# [YOUR OBJECTIVE]
Reproduce all the entries, matching the original word for word.

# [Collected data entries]
'''

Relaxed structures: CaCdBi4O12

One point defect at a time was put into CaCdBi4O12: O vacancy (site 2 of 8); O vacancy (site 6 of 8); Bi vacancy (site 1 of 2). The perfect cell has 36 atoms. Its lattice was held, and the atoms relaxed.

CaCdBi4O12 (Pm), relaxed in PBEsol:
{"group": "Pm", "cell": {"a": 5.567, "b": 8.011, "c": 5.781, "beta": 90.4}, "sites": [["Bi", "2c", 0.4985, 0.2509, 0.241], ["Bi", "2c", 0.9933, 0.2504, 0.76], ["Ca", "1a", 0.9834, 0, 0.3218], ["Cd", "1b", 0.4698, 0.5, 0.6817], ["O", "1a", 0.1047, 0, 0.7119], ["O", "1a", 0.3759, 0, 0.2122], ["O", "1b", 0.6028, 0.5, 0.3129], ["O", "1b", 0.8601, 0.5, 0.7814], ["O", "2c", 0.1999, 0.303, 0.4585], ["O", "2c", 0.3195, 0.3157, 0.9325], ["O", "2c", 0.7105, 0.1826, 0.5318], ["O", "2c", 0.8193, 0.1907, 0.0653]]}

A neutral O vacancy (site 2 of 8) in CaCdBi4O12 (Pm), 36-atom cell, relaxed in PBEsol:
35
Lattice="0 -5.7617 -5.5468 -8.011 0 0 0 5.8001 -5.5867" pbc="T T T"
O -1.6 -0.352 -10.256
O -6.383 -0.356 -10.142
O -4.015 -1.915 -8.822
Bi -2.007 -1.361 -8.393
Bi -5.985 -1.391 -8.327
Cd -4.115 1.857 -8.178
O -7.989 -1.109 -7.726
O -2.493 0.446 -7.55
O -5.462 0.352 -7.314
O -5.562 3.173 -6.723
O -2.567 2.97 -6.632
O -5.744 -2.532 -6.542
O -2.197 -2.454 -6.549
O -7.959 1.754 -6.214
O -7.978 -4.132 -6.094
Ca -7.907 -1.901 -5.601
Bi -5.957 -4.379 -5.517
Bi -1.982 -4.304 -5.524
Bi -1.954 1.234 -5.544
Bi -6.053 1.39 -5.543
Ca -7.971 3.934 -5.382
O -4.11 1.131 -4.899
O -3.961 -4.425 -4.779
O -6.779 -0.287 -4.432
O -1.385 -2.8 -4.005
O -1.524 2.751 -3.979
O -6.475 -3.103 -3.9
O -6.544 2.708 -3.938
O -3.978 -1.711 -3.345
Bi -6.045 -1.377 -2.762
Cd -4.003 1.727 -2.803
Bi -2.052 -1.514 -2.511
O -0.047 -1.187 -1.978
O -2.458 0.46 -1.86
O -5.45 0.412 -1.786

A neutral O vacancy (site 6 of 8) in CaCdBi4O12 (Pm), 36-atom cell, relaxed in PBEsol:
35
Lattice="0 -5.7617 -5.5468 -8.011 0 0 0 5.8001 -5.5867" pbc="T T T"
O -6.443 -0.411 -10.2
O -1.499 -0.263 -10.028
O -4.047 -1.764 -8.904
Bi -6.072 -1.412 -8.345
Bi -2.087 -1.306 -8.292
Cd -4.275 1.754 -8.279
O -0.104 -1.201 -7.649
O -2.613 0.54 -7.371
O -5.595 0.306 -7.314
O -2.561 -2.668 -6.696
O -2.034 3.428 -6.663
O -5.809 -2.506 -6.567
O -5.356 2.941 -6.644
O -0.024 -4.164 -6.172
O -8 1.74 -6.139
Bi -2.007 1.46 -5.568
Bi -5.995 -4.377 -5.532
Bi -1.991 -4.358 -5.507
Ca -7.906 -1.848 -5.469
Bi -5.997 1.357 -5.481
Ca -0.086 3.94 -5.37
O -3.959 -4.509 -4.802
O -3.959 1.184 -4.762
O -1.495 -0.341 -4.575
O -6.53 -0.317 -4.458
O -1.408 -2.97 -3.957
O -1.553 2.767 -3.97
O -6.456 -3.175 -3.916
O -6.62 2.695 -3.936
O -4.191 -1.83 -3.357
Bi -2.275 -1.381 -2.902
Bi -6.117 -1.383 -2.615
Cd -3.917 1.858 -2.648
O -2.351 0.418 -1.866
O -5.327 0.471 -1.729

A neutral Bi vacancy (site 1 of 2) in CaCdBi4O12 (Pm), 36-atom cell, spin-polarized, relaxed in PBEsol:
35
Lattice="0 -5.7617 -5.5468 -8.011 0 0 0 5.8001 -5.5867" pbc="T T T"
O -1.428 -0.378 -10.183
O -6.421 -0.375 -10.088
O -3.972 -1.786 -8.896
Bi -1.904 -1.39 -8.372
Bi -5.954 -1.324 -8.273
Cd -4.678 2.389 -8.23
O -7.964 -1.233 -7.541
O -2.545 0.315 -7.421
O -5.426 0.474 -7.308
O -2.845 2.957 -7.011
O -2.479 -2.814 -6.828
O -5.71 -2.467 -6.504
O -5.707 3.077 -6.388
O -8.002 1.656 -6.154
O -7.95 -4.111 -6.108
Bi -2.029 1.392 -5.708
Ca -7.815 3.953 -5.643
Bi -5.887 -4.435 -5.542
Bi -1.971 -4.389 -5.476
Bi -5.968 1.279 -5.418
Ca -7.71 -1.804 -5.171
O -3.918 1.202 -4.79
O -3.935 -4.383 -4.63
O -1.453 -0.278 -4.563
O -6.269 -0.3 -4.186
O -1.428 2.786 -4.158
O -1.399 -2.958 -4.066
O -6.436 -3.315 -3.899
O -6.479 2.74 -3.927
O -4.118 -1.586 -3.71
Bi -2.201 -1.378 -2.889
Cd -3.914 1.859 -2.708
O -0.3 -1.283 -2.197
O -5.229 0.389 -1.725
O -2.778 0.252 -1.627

'''

# [FINISHED TASK]
Relaxed structures: CaCdBi4O12

One point defect at a time was put into CaCdBi4O12: O vacancy (site 2 of 8); O vacancy (site 6 of 8); Bi vacancy (site 1 of 2). The perfect cell has 36 atoms. Its lattice was held, and the atoms relaxed.

CaCdBi4O12 (Pm), relaxed in PBEsol:
{"group": "Pm", "cell": {"a": 5.567, "b": 8.011, "c": 5.781, "beta": 90.4}, "sites": [["Bi", "2c", 0.4985, 0.2509, 0.241], ["Bi", "2c", 0.9933, 0.2504, 0.76], ["Ca", "1a", 0.9834, 0, 0.3218], ["Cd", "1b", 0.4698, 0.5, 0.6817], ["O", "1a", 0.1047, 0, 0.7119], ["O", "1a", 0.3759, 0, 0.2122], ["O", "1b", 0.6028, 0.5, 0.3129], ["O", "1b", 0.8601, 0.5, 0.7814], ["O", "2c", 0.1999, 0.303, 0.4585], ["O", "2c", 0.3195, 0.3157, 0.9325], ["O", "2c", 0.7105, 0.1826, 0.5318], ["O", "2c", 0.8193, 0.1907, 0.0653]]}

A neutral O vacancy (site 2 of 8) in CaCdBi4O12 (Pm), 36-atom cell, relaxed in PBEsol:
35
Lattice="0 -5.7617 -5.5468 -8.011 0 0 0 5.8001 -5.5867" pbc="T T T"
O -1.6 -0.352 -10.256
O -6.383 -0.356 -10.142
O -4.015 -1.915 -8.822
Bi -2.007 -1.361 -8.393
Bi -5.985 -1.391 -8.327
Cd -4.115 1.857 -8.178
O -7.989 -1.109 -7.726
O -2.493 0.446 -7.55
O -5.462 0.352 -7.314
O -5.562 3.173 -6.723
O -2.567 2.97 -6.632
O -5.744 -2.532 -6.542
O -2.197 -2.454 -6.549
O -7.959 1.754 -6.214
O -7.978 -4.132 -6.094
Ca -7.907 -1.901 -5.601
Bi -5.957 -4.379 -5.517
Bi -1.982 -4.304 -5.524
Bi -1.954 1.234 -5.544
Bi -6.053 1.39 -5.543
Ca -7.971 3.934 -5.382
O -4.11 1.131 -4.899
O -3.961 -4.425 -4.779
O -6.779 -0.287 -4.432
O -1.385 -2.8 -4.005
O -1.524 2.751 -3.979
O -6.475 -3.103 -3.9
O -6.544 2.708 -3.938
O -3.978 -1.711 -3.345
Bi -6.045 -1.377 -2.762
Cd -4.003 1.727 -2.803
Bi -2.052 -1.514 -2.511
O -0.047 -1.187 -1.978
O -2.458 0.46 -1.86
O -5.45 0.412 -1.786

A neutral O vacancy (site 6 of 8) in CaCdBi4O12 (Pm), 36-atom cell, relaxed in PBEsol:
35
Lattice="0 -5.7617 -5.5468 -8.011 0 0 0 5.8001 -5.5867" pbc="T T T"
O -6.443 -0.411 -10.2
O -1.499 -0.263 -10.028
O -4.047 -1.764 -8.904
Bi -6.072 -1.412 -8.345
Bi -2.087 -1.306 -8.292
Cd -4.275 1.754 -8.279
O -0.104 -1.201 -7.649
O -2.613 0.54 -7.371
O -5.595 0.306 -7.314
O -2.561 -2.668 -6.696
O -2.034 3.428 -6.663
O -5.809 -2.506 -6.567
O -5.356 2.941 -6.644
O -0.024 -4.164 -6.172
O -8 1.74 -6.139
Bi -2.007 1.46 -5.568
Bi -5.995 -4.377 -5.532
Bi -1.991 -4.358 -5.507
Ca -7.906 -1.848 -5.469
Bi -5.997 1.357 -5.481
Ca -0.086 3.94 -5.37
O -3.959 -4.509 -4.802
O -3.959 1.184 -4.762
O -1.495 -0.341 -4.575
O -6.53 -0.317 -4.458
O -1.408 -2.97 -3.957
O -1.553 2.767 -3.97
O -6.456 -3.175 -3.916
O -6.62 2.695 -3.936
O -4.191 -1.83 -3.357
Bi -2.275 -1.381 -2.902
Bi -6.117 -1.383 -2.615
Cd -3.917 1.858 -2.648
O -2.351 0.418 -1.866
O -5.327 0.471 -1.729

A neutral Bi vacancy (site 1 of 2) in CaCdBi4O12 (Pm), 36-atom cell, spin-polarized, relaxed in PBEsol:
35
Lattice="0 -5.7617 -5.5468 -8.011 0 0 0 5.8001 -5.5867" pbc="T T T"
O -1.428 -0.378 -10.183
O -6.421 -0.375 -10.088
O -3.972 -1.786 -8.896
Bi -1.904 -1.39 -8.372
Bi -5.954 -1.324 -8.273
Cd -4.678 2.389 -8.23
O -7.964 -1.233 -7.541
O -2.545 0.315 -7.421
O -5.426 0.474 -7.308
O -2.845 2.957 -7.011
O -2.479 -2.814 -6.828
O -5.71 -2.467 -6.504
O -5.707 3.077 -6.388
O -8.002 1.656 -6.154
O -7.95 -4.111 -6.108
Bi -2.029 1.392 -5.708
Ca -7.815 3.953 -5.643
Bi -5.887 -4.435 -5.542
Bi -1.971 -4.389 -5.476
Bi -5.968 1.279 -5.418
Ca -7.71 -1.804 -5.171
O -3.918 1.202 -4.79
O -3.935 -4.383 -4.63
O -1.453 -0.278 -4.563
O -6.269 -0.3 -4.186
O -1.428 2.786 -4.158
O -1.399 -2.958 -4.066
O -6.436 -3.315 -3.899
O -6.479 2.74 -3.927
O -4.118 -1.586 -3.71
Bi -2.201 -1.378 -2.889
Cd -3.914 1.859 -2.708
O -0.3 -1.283 -2.197
O -5.229 0.389 -1.725
O -2.778 0.252 -1.627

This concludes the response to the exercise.